Benefits and Pitfalls of Energy Savings Performance Contracting
The benefits of Energy Savings Performance Contracting can include:
- Solutions to infrastructure and operational needs
- Guaranteed results = minimal risk for the water system
- Reduced operating / utility costs
- Best life cycle cost, not just the lowest price
- Turnkey project development and implementation
- Saves the water system time and provides solutions
Thus the ESPC set of arrangements provides the water system with not only energy cost reductions, but also with capital, expertise, manpower, and guaranteed savings.
However, there can be pitfalls as well to the ESPC approach. They can include challenges such as:
- Failure of water system owner to perform due diligence
- Failure to properly understand all contracts
- Overly optimistic expectations / promises by the ESCO
- Poor project specifications
- Failure to do an IGA (Investment Grade Audit)
- Failure to do proper M&V (Measurement and Verification)
- Failure to properly understand state-level regulations for ESPC, if you are a local government owned water system.
- Staff time must be allocated by the water system to see process through across time.
Tips for Success
If an Energy Savings Performance is to be successful, some keys to success can include:
- Assemble all needed stakeholders
- Create a data packet for the project(s)
- Issue an RFP (if required/desired – your state energy office may have a template RFP)
- Evaluate responses to the RFP (select an ESCO)
- Perform an IGA
- Negotiate all needed contracts (ESCO, M&V, finance)
- For government agencies: get approval from the appropriate government agency
- Seek out free support from your state energy office (which may include many offerings, including approved lists of ESCO firms, M&V firms, energy auditors, etc.)

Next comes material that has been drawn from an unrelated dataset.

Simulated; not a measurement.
{"formula": "KNaZrSe3", "space_group": "C2/c", "property": "effective masses", "method": {"name": "r²SCAN+rVV10 without spin–orbit coupling or phonons, as the bare bands' conductivity masses, averaged over each edge's carriers at 300 K", "program": "The DFT code and BoltzTraP2 26.3.1", "known_error": "In our tests against HSE06 with spin–orbit coupling, r²SCAN's mean masses were 8% off for the electrons of 12 semiconductors and 13% off for the holes of nine, which were mostly too light."}, "notes": ["A carrier's mass is the harmonic mean over directions.", "The distance to the next band is the least at one k-point, among the states within 0.1 eV of the edge.", "Coordinates of k are in the reciprocal axes of the conventional cell.", "The remaining notes are on the crystal's structure and ground state.", "The gap in r²SCAN+rVV10 is typically 20 to 30% too narrow, by our tests."], "structure": {"cell": {"a": 7.192, "b": 14.311, "c": 7.015, "beta": 104}, "sites": [["K", "4e", 0, 0.2512, 0.25], ["Na", "4e", 0, 0.5772, 0.25], ["Zr", "4e", 0, 0.9459, 0.25], ["Se", "4e", 0, 0.7717, 0.25], ["Se", "8f", 0.2373, 0.0487, 0.5033]], "relaxed_in": "r²SCAN+rVV10", "starting_structure": "a calculated one from the Alexandria database"}, "values": {"electron_mass_mₑ": 1.2, "electron_masses_by_direction_mₑ": {"at 5° from [10−1]": 0.65, "at 4° from [101]": 1.8, "along b": 2.1}, "electron_density_of_states_mass_mₑ": 2.0, "effective_density_of_conduction_states_at_300_K_per_cm3": 7e+19, "conduction_bottom_at": "near k = (0.2, 1, 0.29)", "distance_to_the_next_conduction_band_eV": 0.49, "hole_mass_mₑ": 0.8, "hole_masses_by_direction_mₑ": {"at 5° from [10−1]": 0.51, "at 4° from [101]": 1.1, "along b": 1.2}, "hole_density_of_states_mass_mₑ": 0.81, "effective_density_of_valence_states_at_300_K_per_cm3": 1.8e+19, "valence_top_at": "Γ", "distance_to_the_next_valence_band_eV": 0.01}, "ground_state": {"method": "r²SCAN+rVV10", "program": "dft", "energy_above_hull_meV_per_atom": 59, "magnetic_order": "none"}, "run_times": {"this_property": ["r²SCAN+rVV10 single point with band energies, 6 runs (12 atoms, 30 k-points): from 14 s (bands at 289 k-points) to 46 s (bands at 320 k-points) on 16 vCPUs, summing to 2.8 min.", "r²SCAN+rVV10 single point with band energies (12 atoms, 30 k-points, bands at 1 k-point): 8 s on 4 vCPUs (Intel Xeon).", "BoltzTraP2, band interpolation and Boltzmann transport (12 atoms, 5 bands, 638 irreducible k-points): 28 s on 4 vCPUs (AMD EPYC).", "Together these used 46 vCPU-minutes."]}}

While the ESPC approach may not be for everyone, it is a growing method of financing and supporting energy management projects for organizations of all kinds, including small water systems. It provides access to capital, expertise, manpower, and typically guarantees you a given amount of energy savings. And it allows you a new tool in your financial toolkit to help you figure out how to make those energy costs of your system to “contract” into ever smaller amounts!